The Chinese Foreign Ministry “asked India to work with China to maintain peace and stability in border areas”, in a statement issued here on Saturday evening through the official Xinhua news agency.

The statement was a response to news reports of Indian officials “participating in activities organised by the so-called ‘Arunachal Pradesh' region,” Xinhua said. China, which holds claims on the State, refers to the region as “south Tibet.”

Foreign Ministry spokesperson Hong Lei said China's position on border issues, as well as the dispute over the eastern section of the border, was “consistent and clear-cut.” “China advocates seeking a fair and rational solution through equal and friendly negotiations,” he said, adding that India needed “to refrain from taking any action that could complicate the issue”.

While the statement did not directly mention Mr. Antony's visit, his attendance at the February 20 celebrations in Itanagar, marking the 25th anniversary of Statehood Day, was the apparent trigger. It, however, remains unclear why the Foreign Ministry waited five days to issue the statement.

Speaking at Monday's celebrations, Mr. Antony had described border security as a “topmost priority,” and said that New Delhi would give serious consideration to proposals made by the State government to boost infrastructure in border areas, according to media reports. He did not, however, directly refer to either China or the border dispute in his remarks.

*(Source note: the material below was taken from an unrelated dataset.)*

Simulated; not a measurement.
{"material": "amorphous SiO₂/largely crystalline HfO₂ with an oxide layer of 75% Al and 25% Te", "family": "dipole layers between amorphous silica and largely crystalline hafnia", "design": {"dopant": "Al", "codopant": "Te", "share": 25}, "added_cations_1e14_per_cm2": {"Al": 5.44, "Te": 1.81}, "method": "Learned potentials made this structure. NEP89 quenched the two films, and PET-MAD relaxed them, and then, with every mass set to 25 u, melted the middle of the stack at 5000 K, held it at 3200 K for 4.5 ps, cooled it to 1400 K in 9 ps and then to 100 K, and relaxed it. r²SCAN at 500 eV (PAW, Γ point, dipole correction) then relaxed it for up to 12 steps, towards 0.12 eV/Å. Atoms tagged 0 stayed where the potentials put them, and those tagged 2 moved as one body. The undoped stacks' and crystalline oxides' values were calculated beforehand in the DFT code, with the same PAW files. A threshold shift is the vacuum step of a blank, which is the same stack with a layer of HfO₂, less this stack's.", "check_against_measurements": "This method missed its check: for six elements, differences between mean shifts were 0.32 V off, where 0.25 was allowed and predicting no change gives 0.44. That supports a large change's direction, and not its size. The other quantities are unchecked. Measured with Al alone, in other stacks: +40 mV for each 10¹⁴/cm² (Suarez-Segovia et al., IEEE Electron Device Letters), and +0.12 V for 0.56 nm of its oxide (Zheng et al., IEEE Transactions on Electron Devices, 2022). No measured shift was compared for Te.", "limits": "There is no silicon channel, gate metal or fixed charge, and the layer was put at the interface by hand. The potentials have no explicit long-range electrostatics. PET-MAD's energies favour large dipoles more than r²SCAN's do, so it probably exaggerates differences between layers. The slab's free faces can set its gap. The melt's height is fixed by an assumed volume for each oxide, which the added thickness mostly repeats.", "note": "This is one small glass. Its step scatters from glass to glass by 0.6 to 1.2 V, depending on the layer, so only the mean of many is a prediction. A state's shares are as the DFT code divides it among the atoms, and another division would give other shares.", "zero_of_the_shifts": "The blank only adds HfO₂ to HfO₂, which should shift nothing, yet its vacuum step lies 0.26 ± 0.05 V from that of the stack with no layer, for an unknown cause. So the zero of these shifts is unsure by about that much, and those from the blank were mostly more negative than the measured ones. This layer's mean shift is negative from the blank and positive from the stack with no layer, so the calculation doesn't show which way it moves a threshold.", "threshold_shift_of_all_cells_V": {"mean": -0.056, "standard_error": 0.079, "cells": 127, "mean_from_the_stack_with_no_layer": 0.21}, "r2SCAN": {"vacuum_step_hafnia_less_silica_eV": -0.989, "slab_gap_eV": 3.799, "highest_filled_state_shares": {"O": 0.96, "Si": 0.0, "Hf": 0.04, "Te": 0.0, "Al": 0.0}, "lowest_empty_state_shares": {"O": 0.42, "Si": 0.0, "Hf": 0.25, "Te": 0.31, "Al": 0.02}, "threshold_shift_V": -0.426, "largest_force_left_eV_per_angstrom": 0.094, "dopants": {"Al": {"effective_coordination_number": 4.0, "oxygen_bond_angstrom": 1.781, "share_of_its_oxygens_on_Si": 0.2, "share_of_its_oxygens_on_Hf": 0.6}, "Te": {"effective_coordination_number": 2.96, "oxygen_bond_angstrom": 1.887, "share_of_its_oxygens_on_Si": 0.0, "share_of_its_oxygens_on_Hf": 0.5}}, "Si_O_Si_bridges": 44, "oxygens_on_one_Si": 8, "O_O_bonds": 0}, "structure_from_the_learned_potentials": {"cell_angstrom": [10.5, 10.5, 29.0], "elements": "O O O O O Si Si O Si Si Si O Si Si O O O Si O Si Si O O Si Si Si O O O O O Si O O O O O O O O Si O O O Si O O O O O O O O Si O O O Si Si O Si Si Si O Si O Si O O O O O Hf O O O Hf O Hf O O O O O O O Hf O O O Hf Hf O O O O Hf O O O O O O Hf Hf O Hf O Hf O O Hf O O Hf Hf O O Hf O Hf O Hf O Hf O Hf O O Hf O Hf O O Hf O O O O O O O Hf Hf O O O O O Te O Al Al O Te O Al O O Al O Al O Al O", "tags": "101011000000111100101101001100010011001110100001010111001011010010110110211222221212112212212221212111111112222111222112211211122212121221211211111111111111111111111", "positions_angstrom": [[9.454, 7.718, 10.373], [6.463, 9.793, 5.31], [1.464, 4.728, 17.684], [7.145, 3.904, 5.691], [5.994, 9.89, 12.649], [0.036, 1.181, 9.128], [5.062, 9.721, 6.148], [4.737, 3.018, 6.234], [2.286, 0.317, 6.228], [1.471, 7.931, 7.497], [6.609, 5.971, 8.584], [3.157, 4.156, 7.964], [3.066, 4.011, 12.036], [8.514, 6.425, 10.76], [1.24, 8.088, 9.085], [6.966, 4.473, 12.616], [5.326, 6.929, 8.209], [5.747, 4.28, 6.426], [2.816, 8.264, 13.623], [3.699, 2.698, 7.424], [0.288, 8.682, 10.243], [6.329, 3.08, 10.428], [3.79, 0.089, 5.592], [6.133, 3.241, 12.036], [8.681, 3.822, 6.259], [6.807, 9.943, 8.578], [10.413, 10.248, 9.895], [3.835, 9.12, 11.334], [4.597, 8.189, 6.039], [6.177, 4.528, 7.977], [0.676, 4.201, 8.603], [5.763, 1.78, 9.637], [8.748, 3.639, 7.879], [8.982, 10.395, 5.371], [2.831, 5.518, 12.446], [7.008, 6.207, 10.121], [1.889, 9.407, 6.94], [8.011, 6.479, 7.863], [9.646, 2.365, 9.847], [7.067, 1.005, 9.002], [2.011, 3.494, 9.098], [4.516, 2.015, 8.643], [6.871, 5.059, 17.573], [9.978, 0.842, 7.587], [9.97, 1.032, 5.972], [5.452, 10.163, 7.688], [8.366, 7.775, 5.548], [1.525, 1.896, 9.28], [2.732, 6.909, 7.245], [1.171, 8.662, 11.599], [0.962, 0.732, 5.364], [1.873, 2.115, 15.335], [5.05, 0.841, 10.748], [2.521, 9.226, 12.341], [9.45, 2.54, 5.612], [2.49, 1.681, 7.102], [8.121, 6.672, 12.332], [7.912, 9.303, 5.889], [5.312, 9.8, 11.175], [6.331, 9.204, 9.989], [9.066, 6.73, 6.603], [6.91, 5.986, 13.216], [4.341, 6.862, 6.899], [4.889, 5.607, 5.994], [5.965, 0.702, 13.66], [9.337, 5.275, 5.921], [9.661, 3.866, 9.197], [4.191, 5.991, 15.839], [0.046, 7.358, 6.933], [2.599, 3.848, 10.531], [9.274, 5.038, 10.267], [7.828, 9.237, 7.523], [9.715, 9.337, 22.15], [4.652, 5.776, 20.028], [9.082, 2.393, 16.496], [0.328, 0.587, 21.87], [7.047, 7.586, 23.241], [5.896, 2.336, 23.68], [4.456, 2.335, 22.16], [3.087, 9.328, 23.622], [2.052, 7.304, 17.638], [0.643, 5.837, 23.686], [9.45, 4.023, 18.635], [5.896, 5.84, 23.68], [2.838, 1.092, 17.866], [7.168, 2.536, 19.153], [7.048, 4.087, 23.246], [3.086, 5.831, 23.634], [10.021, 9.222, 19.944], [0.329, 4.085, 21.873], [9.713, 2.337, 22.152], [1.014, 7.715, 19.568], [3.05, 0.585, 21.675], [5.576, 4.085, 21.864], [3.087, 2.327, 23.639], [4.941, 7.146, 18.032], [9.714, 5.837, 22.149], [10.05, 7.503, 17.996], [0.644, 2.334, 23.69], [7.61, 7.849, 18.551], [2.068, 2.644, 19.688], [8.149, 0.152, 18.908], [2.057, 9.377, 19.651], [1.302, 0.686, 19.772], [8.636, 5.912, 18.52], [5.88, 0.26, 17.586], [0.742, 6.329, 16.45], [5.577, 7.583, 21.854], [4.459, 5.833, 22.159], [3.053, 7.573, 21.674], [8.335, 2.34, 23.618], [5.989, 7.452, 19.699], [10.411, 7.696, 15.153], [0.284, 0.907, 18.012], [1.796, 7.582, 23.259], [1.794, 4.082, 23.266], [8.304, 4.087, 21.661], [5.378, 9.339, 20.067], [3.533, 6.507, 13.975], [8.303, 0.591, 21.661], [7.044, 0.587, 23.243], [7.171, 5.706, 19.953], [3.34, 5.838, 18.288], [8.335, 9.337, 23.61], [0.743, 4.226, 19.585], [10.182, 2.194, 20.121], [9.018, 1.995, 18.475], [3.051, 4.074, 21.682], [0.645, 9.334, 23.687], [4.46, 9.333, 22.152], [2.022, 5.896, 19.839], [1.796, 0.583, 23.261], [6.945, 0.423, 14.892], [0.332, 7.587, 21.865], [6.218, 0.588, 19.434], [5.896, 9.337, 23.673], [8.336, 5.84, 23.613], [6.236, 8.391, 15.867], [8.306, 7.584, 21.658], [4.263, 3.968, 18.137], [10.02, 5.971, 20.058], [5.574, 0.587, 21.858], [5.992, 4.157, 19.356], [6.013, 6.559, 16.303], [6.634, 1.956, 12.85], [0.958, 10.102, 15.797], [5.4, 6.578, 13.24], [7.31, 5.919, 14.789], [4.565, 3.518, 12.297], [9.86, 9.456, 15.085], [4.473, 1.128, 14.122], [1.522, 1.002, 16.717], [6.764, 9.961, 16.308], [8.68, 9.587, 16.647], [8.59, 3.898, 15.442], [1.766, 5.37, 14.963], [2.812, 1.458, 13.853], [2.225, 3.071, 13.116], [9.378, 5.37, 16.484], [3.517, 2.457, 18.704], [10.103, 3.742, 14.345], [8.947, 9.063, 18.478], [4.802, 2.179, 19.911], [1.331, 3.69, 14.579], [2.175, 0.209, 12.862]]}, "structure_after_r2SCAN": {"cell_angstrom": [10.5, 10.5, 29.0], "elements": "O O O O O Si Si O Si Si Si O Si Si O O O Si O Si Si O O Si Si Si O O O O O Si O O O O O O O O Si O O O Si O O O O O O O O Si O O O Si Si O Si Si Si O Si O Si O O O O O Hf O O O Hf O Hf O O O O O O O Hf O O O Hf Hf O O O O Hf O O O O O O Hf Hf O Hf O Hf O O Hf O O Hf Hf O O Hf O Hf O Hf O Hf O Hf O O Hf O Hf O O Hf O O O O O O O Hf Hf O O O O O Te O Al Al O Te O Al O O Al O Al O Al O", "tags": "101011000000111100101101001100010011001110100001010111001011010010110110211222221212112212212221212111111112222111222112211211122212121221211211111111111111111111111", "positions_angstrom": [[9.509, 7.73, 10.342], [6.463, 9.793, 5.31], [1.909, 4.568, 17.657], [7.145, 3.904, 5.691], [6.102, 9.815, 12.595], [0.048, 1.176, 9.127], [5.062, 9.721, 6.148], [4.737, 3.018, 6.234], [2.286, 0.317, 6.228], [1.471, 7.931, 7.497], [6.609, 5.971, 8.584], [3.157, 4.156, 7.964], [3.244, 3.926, 12.01], [8.577, 6.43, 10.713], [1.288, 8.092, 9.086], [7.177, 4.374, 12.569], [5.326, 6.929, 8.209], [5.747, 4.28, 6.426], [2.993, 8.125, 13.567], [3.699, 2.698, 7.424], [0.348, 8.684, 10.25], [6.426, 3.042, 10.374], [3.79, 0.089, 5.592], [6.316, 3.163, 11.99], [8.681, 3.822, 6.259], [6.807, 9.943, 8.578], [10.463, 10.246, 9.903], [3.929, 9.035, 11.272], [4.597, 8.189, 6.039], [6.177, 4.528, 7.977], [0.676, 4.201, 8.603], [5.784, 1.766, 9.61], [8.748, 3.639, 7.879], [8.982, 10.395, 5.371], [3.061, 5.431, 12.451], [7.048, 6.215, 10.114], [1.889, 9.407, 6.94], [8.011, 6.479, 7.863], [9.648, 2.352, 9.843], [7.084, 0.999, 8.963], [2.018, 3.502, 9.109], [4.516, 2.015, 8.643], [7.304, 4.906, 17.545], [9.978, 0.842, 7.587], [9.97, 1.032, 5.972], [5.452, 10.163, 7.688], [8.366, 7.775, 5.548], [1.529, 1.905, 9.279], [2.732, 6.909, 7.245], [1.252, 8.639, 11.599], [0.962, 0.732, 5.364], [2.206, 1.977, 15.336], [5.104, 0.801, 10.724], [2.654, 9.115, 12.318], [9.45, 2.54, 5.612], [2.49, 1.681, 7.102], [8.282, 6.626, 12.299], [7.912, 9.303, 5.889], [5.382, 9.757, 11.145], [6.395, 9.17, 9.965], [9.066, 6.73, 6.603], [7.137, 5.875, 13.192], [4.341, 6.862, 6.899], [4.889, 5.607, 5.994], [6.204, 0.609, 13.613], [9.337, 5.275, 5.921], [9.667, 3.848, 9.187], [4.576, 5.915, 15.814], [0.046, 7.358, 6.933], [2.67, 3.802, 10.532], [9.307, 5.033, 10.236], [7.828, 9.237, 7.523], [10.284, 9.153, 22.115], [5.163, 5.586, 19.987], [9.428, 2.255, 16.487], [0.896, 0.403, 21.836], [7.615, 7.402, 23.206], [6.464, 2.153, 23.646], [5.024, 2.151, 22.126], [3.656, 9.144, 23.588], [2.501, 7.132, 17.629], [1.211, 5.653, 23.652], [9.933, 3.846, 18.626], [6.464, 5.656, 23.646], [3.332, 0.912, 17.817], [7.673, 2.364, 19.169], [7.616, 3.903, 23.212], [3.654, 5.648, 23.6], [10.52, 9.046, 19.893], [0.897, 3.901, 21.839], [10.281, 2.153, 22.118], [1.506, 7.541, 19.539], [3.618, 0.401, 21.641], [6.144, 3.901, 21.83], [3.655, 2.143, 23.604], [5.376, 7.01, 18.025], [10.282, 5.653, 22.114], [10.505, 7.334, 17.97], [1.212, 2.15, 23.655], [8.079, 7.676, 18.512], [2.581, 2.471, 19.647], [8.642, -0.032, 18.887], [2.557, 9.199, 19.646], [1.805, 0.506, 19.74], [9.108, 5.735, 18.519], [6.385, 0.145, 17.539], [1.159, 6.177, 16.464], [6.145, 7.399, 21.82], [5.027, 5.649, 22.125], [3.621, 7.389, 21.64], [8.903, 2.157, 23.584], [6.472, 7.278, 19.663], [10.841, 7.534, 15.14], [0.765, 0.748, 17.973], [2.364, 7.398, 23.225], [2.362, 3.898, 23.231], [8.872, 3.903, 21.627], [5.89, 9.166, 20.031], [3.797, 6.405, 13.968], [8.871, 0.407, 21.626], [7.612, 0.404, 23.209], [7.666, 5.526, 19.932], [3.813, 5.661, 18.26], [8.903, 9.154, 23.576], [1.236, 4.04, 19.554], [10.696, 2.008, 20.083], [9.498, 1.824, 18.455], [3.619, 3.891, 21.647], [1.213, 9.151, 23.653], [5.028, 9.149, 22.118], [2.526, 5.71, 19.824], [2.364, 0.399, 23.227], [7.247, 0.304, 14.787], [0.9, 7.404, 21.831], [6.719, 0.423, 19.392], [6.464, 9.153, 23.639], [8.904, 5.657, 23.578], [6.695, 8.265, 15.849], [8.874, 7.401, 21.624], [4.73, 3.794, 18.095], [10.535, 5.801, 20.017], [6.142, 0.403, 21.824], [6.475, 3.98, 19.314], [6.408, 6.446, 16.291], [6.832, 1.853, 12.755], [1.45, 9.888, 15.81], [5.637, 6.476, 13.209], [7.61, 5.774, 14.738], [4.747, 3.433, 12.246], [10.36, 9.304, 15.056], [4.735, 1.053, 14.127], [2.001, 0.816, 16.697], [7.213, 9.851, 16.224], [9.143, 9.453, 16.577], [8.937, 3.758, 15.458], [2.143, 5.202, 14.967], [3.078, 1.349, 13.821], [2.465, 2.945, 13.098], [9.777, 5.212, 16.464], [4.015, 2.272, 18.656], [10.428, 3.604, 14.346], [9.418, 8.89, 18.436], [5.301, 2.001, 19.86], [1.649, 3.545, 14.594], [2.382, 0.094, 12.887]]}, "run_times": ["melt and quench of 2 cells with the learned potential PET-MAD, 64 runs (165 atoms): 1,908 to 4,987 s each on 4 vCPUs (AMD EPYC, Intel Xeon).", "r²SCAN relaxation, 128 runs (165 atoms): 108 to 736 s each on 16 vCPUs (AMD EPYC, Intel Xeon).", "HSE06 single point, 4 runs (165 atoms): 373 to 729 s each on 16 vCPUs (AMD EPYC, Intel Xeon)."]}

China first began to strongly stress its claims and refer to the region as “south Tibet” in the late 1980s, coinciding with the declaration of Statehood. Chinese analysts have said they viewed the move as an attempt by India to enforce its territorial claims.

15 rounds of talks

India and China have held 15 rounds of talks over the long-running border dispute, making little progress towards arriving at a framework to resolve disputes in the western, middle and eastern sectors. Before the late 1980s, analysts say, China had appeared more concerned about the western sector and the Aksai Chin region, which is presently under its effective control. However, it has since begun to increasingly stress its claims on Arunachal, particularly the Tawang region which is the site of an important Tibetan Buddhist monastery.